* [Required action A]
State which version of cloudpickle Hyukjin Kwon wants to go ahead with matching first, according to the Cloudpickle update thread.
* [Required action B]
List all the clock times that the Cloudpickle update thread gives for its messages, including the time zone offset wherever one is shown.
* [Required action C]
Decide whether each of these statements agrees with the Cloudpickle update thread, answering yes or no and quoting the deciding words: (i) PySpark has its own custom fix relating to namedtuple. (ii) Hyukjin Kwon is fully sure about going ahead within Spark 2.X with the option of matching the latest version of cloudpickle and still setting protocol level 2. (iii) Holden Karau calls the component one of the better indirectly tested ones.

Re: Thoughts on Cloudpickle Update

Hyukjin Kwon Fri, 19 Jan 2018 01:33:08 -0800

Yea, that sounds good to me.

2018-01-19 18:29 GMT+09:00 Holden Karau <[email protected]>:


> So it is pretty core, but its one of the better indirectly tested
> components. I think probably the most reasonable path is to see what the
> diff ends up looking like and make a call at that point for if we want it
> to go to master or master & branch-2.3?
>
> On Fri, Jan 19, 2018 at 12:30 AM, Hyukjin Kwon <[email protected]>
> wrote:
>
>> > So given that it fixes some real world bugs, any particular reason
>> why? Would you be comfortable with doing it in 2.3.1?
>>
>> Ah, I don't feel strongly about this but RC2 will be running on and
>> cloudpickle's quite core fix to PySpark. Just thought we might want to have
>> enough time with it.
>>
>> One worry is, upgrading it includes a fix about namedtuple too where
>> PySpark has a custom fix.
>> I would like to check few things about this.
>>
>> So, yea, it's vague. I wouldn't stay against if you'd prefer.
>>
>>
>>
>>
>> 2018-01-19 16:42 GMT+09:00 Holden Karau <[email protected]>:
>>
>>>
>>>
>>> On Jan 19, 2018 7:28 PM, "Hyukjin Kwon" <[email protected]> wrote:
>>>
>>> > Is it an option to match the latest version of cloudpickle and still
>>> set protocol level 2?
>>>
>>> IMHO, I think this can be an option but I am not fully sure yet if we
>>> should/could go ahead for it within Spark 2.X. I need some
>>> investigations including things about Pyrolite.
>>>
>>> Let's go ahead with matching it to 0.4.2 first. I am quite clear on
>>> matching it to 0.4.2 at least.
>>>
>>> So given that there is a follow up on which fixes a regression if we're
>>> not comfortable doing the latest version let's double-check that the
>>> version we do upgrade to doesn't have that regression.

* [Data segment]
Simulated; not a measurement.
{"formula": "LiLuPdSi", "space_group": "F-43m", "property": "refractive index and optical absorption", "method": {"name": "r²SCAN by independent particles, moved to HSE06's gap, without excitons, local fields, phonons or spin–orbit coupling", "program": "dft", "known_error": "In our tests on 54 crystals with direct gaps over 1.2 eV, it missed the refractive index measured below the gap by 3% on average, while Abbe numbers were about a quarter too high, and absorption near the edge was often only half the measured."}, "notes": ["The onsets share the error of HSE06's gap. In our tests on nine compounds of Pd, Pt or Ir without moments, none an oxide, fluoride or chloride, HSE06 missed the measured gap by 0.3 eV on average, either way.", "Coordinates of k are in the reciprocal axes of the conventional cell.", "The remaining notes are on the crystal's structure and ground state.", "In an intermetallic compound, boride, carbide or silicide of a transition metal, the gap in r²SCAN can be too wide as well as too narrow."], "caution": "Some of these results are doubtful; see the notes after them.", "structure": {"cell": {"a": 6.331}, "sites": [["Li", "4a", 0, 0, 0], ["Lu", "4c", 0.25, 0.25, 0.25], ["Pd", "4b", 0.5, 0.5, 0.5], ["Si", "4d", 0.75, 0.75, 0.75]], "relaxed_in": "r²SCAN", "starting_structure": "a calculated one from the Open Quantum Materials Database"}, "values": {"refractive_index_at_long_wavelengths": 4.28, "electronic_permittivity": 18.3, "refractive_index_at_589_nm": 4.33, "abbe_number": null, "onset_of_direct_absorption_at_1_per_μm_eV": 1.2, "onset_above_band_gap_eV": 0.51, "onset_of_direct_absorption_at_10_per_μm_eV": 1.22, "direct_absorption_at_589_nm_per_μm": 36, "efficiency_of_an_ideal_solar_cell_0.5_μm_thick_by_direct_absorption_percent": 14.9}, "ground_state": {"method": "r²SCAN", "program": "dft", "energy_above_hull_meV_per_atom": 54, "magnetic_order": "none"}, "notes_on_the_results": {"notes": ["Every transition is moved up by 0.14 eV, which makes the least direct gap 1.20 eV, as in HSE06. The band gap in HSE06 is 0.69 eV, and without phonons nothing is absorbed between the two.", "The transition across r²SCAN's least direct gap, at a point near k = (0.24, 0.21, 0), is allowed: its Kane energy 2|p|²/m is 2.97 eV, as a mean over polarisations.", "Up to 8 eV, the mean ε₂, smoothed by 0.1 eV, has peaks of 15 at 1.4 eV, 20 at 2.7 eV and 19 at 4.2 eV.", "Light of 589 nm lies above the direct gap, so the index there is the real part of a complex one, which we haven't tested and which can change fast with the wavelength. The index doesn't rise from 656 nm to 486, where it is 4.53 and 4.44, so it has no Abbe number.", "Sunlight (AM1.5G) offers 60.9 mA/cm² above the band gap of 0.69 eV, of which a film 500 nm thick on a mirror, with no reflection at its front, absorbs 40.2 by direct transitions. With only the radiative loss of a perfect absorber with that gap, a film's efficiency would be 14.9%. With so indirect a gap a real film also absorbs with a phonon's help, as silicon does, and could be far more efficient."]}, "run_times": {"this_property": ["HSE06 single point with band energies (4 atoms, 6×6×6 k-mesh, bands at 3 k-points): 23 s on 16 vCPUs (Intel Xeon).", "r²SCAN single point with independent-particle optics (4 atoms, 8×8×8 k-mesh, 49 bands, k·p interpolation between the k-points): 25 s on 4 vCPUs (Intel Xeon).", "r²SCAN single point with independent-particle optics (4 atoms, 8×8×8 k-mesh, 1 k-point for the optics, 17 empty bands): 14 s on 4 vCPUs (Intel Xeon).", "Together these used 8.7 vCPU-minutes."]}}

* [Written response A]
0.4.2

* [Written response B]
01:33:08 -0800
18:29 GMT+09:00
12:30 AM
16:42 GMT+09:00
7:28 PM

* [Written response C]
(i) Yes: "PySpark has a custom fix"
(ii) No: "I am not fully sure yet"
(iii) Yes: "one of the better indirectly tested"